The key evolution in Suryakumar’s game is the rate at which he’s scoring. As with anything even remotely tactical in cricket, the idea of “intent” has already begun to be mocked, by those themselves intent on oversimplification of a subtle, nuanced format of the game.
But it is the intent of Suryakumar which marks him out from other players in that role, at other sides; he consistently tries to score quicker and places less value on his wicket, and he consistently manages to do so. Since joining Mumbai, his scoring rate has risen from 7.5rpo to 8.2rpo; against pace, from 7.7rpo to 8.6rpo. Yet rather than a happy accident, this is a direct consequence of his approach, his Attack Rating (a measure of overall attacking intent) rising from 160 in his first season at the Wankhede to 180 in the last two years. His willingness to attack is what underpins his improvement.
In particular, his willingness to attack early is key. Since moving to Mumbai, Suryakumar has scored at 8.2rpo at the start of his innings, substantially quicker than other players in similar roles. The only top-order batsmen who start quicker are Jos Buttler, who exists in a league of his own, and Sunil Narine who functions as a pinch-hitter. No Indian anchor starts with more aggression than Suryakumar and yet, as the graph below shows, he maintains control. His Timing Rating – in essence, a CricViz measure of control – is very high. Quick, elegant, controlled runs from the moment he walks to the crease.
The counter to that aggression is a classical technical base, one which allows Suryakumar to deal with the sort of red-ball threats which sort the wheat from the chaff in the shorter formats. Suryakumar’s quality against high pace has shone through in the last few seasons; since the start of 2019 he’s not been dismissed by a ball above 150kph, and has averaged over 50 against balls above 140kph. Against short-pitched bowling he’s able to average 37.33 and still score at 9.2rpo. His much-vaunted elegance is not simply something to be enjoyed, but reflective of the technical excellence which allows him to perform a hybrid role – part hitter, part anchor. His former role as a finisher at KKR – complete with ramps, scoops, and all the tricks – gives him a duality which few anchors can match.
And that’s what sits in SKY’s favour, really. As often as he’s been presented as the uncapped outsider, he is simply a modernised version of the player India’s hierarchy love more than any other. For those in charge of the Indian side, he’s the acceptable face of modern T20 batting.

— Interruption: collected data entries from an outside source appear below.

Compound, Space group, Case, Functional, Result
Ba2ScIrO6, #225, -, r2SCAN, ρ 7.47 g/cm³; formation energy with respect to competing phases -97 meV atom⁻¹; atomization energy per atom 5.85 eV atom⁻¹; Fermi-level density of states 0.28 per eV per atom
Cs2Na4Te3, #139, -, r2SCAN, E_form -1.20 eV atom⁻¹
Lu2MgGeO6, #14, -, PBE, calculated minimum direct band gap 4.33 eV
BaThI6, #146, -, r2SCAN, cell volume per atom 53.6 A^3/atom
Sr2LuTaO6, R-3, -, r2SCAN, ρ 7.54 g/cm³; formation energy with respect to competing phases 7 meV atom⁻¹; atomization energy per atom 6.77 eV atom⁻¹
Cs2AsF5, #107, -, "a learned potential, quasi-harmonic to first order, on a structure that the potential relaxed and DFT didn't", orientationally averaged coefficient of linear thermal expansion α at 300 K from a machine-learned interatomic potential 51.8 10⁻⁶/K; average Grüneisen parameter at 300 K from a machine-learning potential 1.65; thermal pressure coefficient at 300 K from a machine-learning potential 2.78 MPa/K; lattice thermal expansion coefficient (1/a)(da/dT) at 300 K with an ML potential 56.4 10⁻⁶/K; linear thermal expansion coefficient along the b axis at 300 K from a machine-learned potential 56.4 10⁻⁶/K; linear thermal expansion coefficient α_c at 300 K calculated with a machine learning interatomic potential 42.6 10⁻⁶/K
ErAlF6, #74, -, PBE, E_form -3.81 eV atom⁻¹
LiPt2In, Fm-3m, -, r2SCAN, net spin moment 0.00 μB per atom
NaMoO2, #2, -, r2SCAN+rVV10, net spin moment 0.00 μB per atom
In4SbP3, #115, "gap: HSE06, wavelength: 589, thickness: 500", r2SCAN with independent particles and HSE06's gap, IPA optical dielectric constant 11.03
KCuTe2, #66, -, HSE06, calculated energy band gap 0.16 eV
Rb2NiAs2, Cmcm, -, r2SCAN, net spin moment 0.11 μB per atom
Na2AuP, Cmcm, -, r2SCAN+rVV10, cell volume per atom 20.9 A^3/atom
CaO7H12, P1, -, "the learned potential PET-MAD, at its own relaxed structure and not DFT's", mean atomic volume of the MLFF-optimized structure 8.78 A^3/atom; formation energy from a machine learning potential at its own optimized geometries -1.261 eV atom⁻¹; energy relative to competing phases from a machine-learning potential at its own optimized geometries 29 meV atom⁻¹
HgZnGeS4, #82, -, PBEsol, net spin moment 0.00 μB per atom
KBi2O3Cl, #183, -, r2SCAN+rVV10, calculated energy band gap 3.68 eV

The problem when you reduce a player to being a symbol of a movement, or merely emblematic of a wider trend, is that you can miss the specifics. All these nuanced changes that have happened within SKY’s game over the last few years are easily glossed over, unappreciated, if he simply exists as a means of discussing the quality of the IPL compared to the luxurious conservatism of the Indian national side.
It’s important to recognise the skill, and courage, that comes with being something different to the status quo, even if the difference is slight. When orthodoxy rules, heresy is where the innovation lies, where the interest sits. But it’s also important not to just group all players together, simply because they exist outside of the system. Suryakumar has made clear changes to his game, improvements in key ways, that have made him different not just to the men in the Indian XI, but to the others in IPL pushing for places.
He’s not just The IPL Guy. He’s not just SKY. He’s Suryakumar Yadav, and he’s here to stay.